5. Hegel's political philosophy rejects the central concepts of political liberalism.
ie. Individualism and Democracy
Relativity of Politics To Society
1. Hegel does not suggest that all states should follow the model he has established.
2. He maintains it is ridiculous to argue in the abstract as to what government is best.
3. Every nation has the kind of government which expresses the spirit of the people (its own) and what was appropriate for its own time.
4. Hegel says a constitution represents (or should represent) the historical development of the spirit of the people.
a. Hegel is saying that a nation's politics is relative to its history.
b. If substantial freedom is to be realized, it is impossible for government to be imposed from an external source.
Philosophy and Politics
1. Hegel denies that philosophy has the power to change the course of a nation or of the world.
a. The philosopher cannot transcend his own culture and offer a blueprint or system which has validity for the future.
b. The philosopher can only see and understand his own actual society.
c. The philosopher should attempt to see the rational concept which the Absolute has revealed to it.
2. Philosophy can grasp the truth of a culture only when it has matured enough to see and understand what the Absolute has revealed to it.
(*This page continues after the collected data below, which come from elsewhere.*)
Q: What does r²SCAN give for NbPdSi (I4mm)?
A: The density is 8.421 g/cm³, the mean distance to the nearest neighbour is 2.559 Å, the lattice constant a is 2.935 Å, the lattice constant c is 10.41 Å and the mean distance from the Si site to its 12 nearest neighbours is 2.713 Å.

Q: What does r²SCAN give for HgNi (Pm-3m) (-1.5% biaxial strain in the (001) plane)?
A: The density is 14.33 g/cm³, the mean distance to the nearest neighbour is 2.693 Å, the shortest distance from Hg to its first shell of neighbours is 2.693 Å, the longest distance from Hg to its first shell of neighbours is 2.693 Å and the strain normal to the (001) plane is 2.894 %.
In experiments on unstrained HgNi (AuCu (L1_0) type, P4/mmm), the density is 15.4 g/cm³ (X-ray density, X-ray diffraction).

Q: What does PBEsol give for LaHf3 (Cmmm)?
A: The density is 11.86 g/cm³, the mean distance to the nearest neighbour is 3.192 Å, the lattice constant a is 6.383 Å, the lattice constant b is 9.210 Å, the lattice constant c is 3.212 Å and the mean distance from the Hf site to its 12 nearest neighbours is 3.220 Å.

Task: estimate the r²SCAN result for Na₂SrSnBr₆ (sodium strontium tin bromide) (R3, rhombohedral).
Answer: density 3.656 g/cm³, mean distance to the nearest neighbour 2.942 Å, lattice constant a 7.544 Å, lattice constant c 20.23 Å and mean distance from the Sr site to its 6 nearest neighbours 3.063 Å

a. Hegel believes that at this point it is too late for society to change.
b. He believes that philosophic wisdom comes too late within any society to transform it, but can only make it possible for the society to understand itself.
c. Hegel takes the symbol of the owl which was the symbol of Minerva, the Roman Goddess of Wisdom.
"The owl of Minerva spreads its wings and takes flight when the shades of night are falling."
1. It is Hegel's belief that philosophy comes too late to change the world -- this is exactly what Karl Marx challenged in Hegel.
2. In responding to the owl of Minerva, Marx said:
"The philosophers have so far only interpreted the world, in various ways; the point, however, is to change it."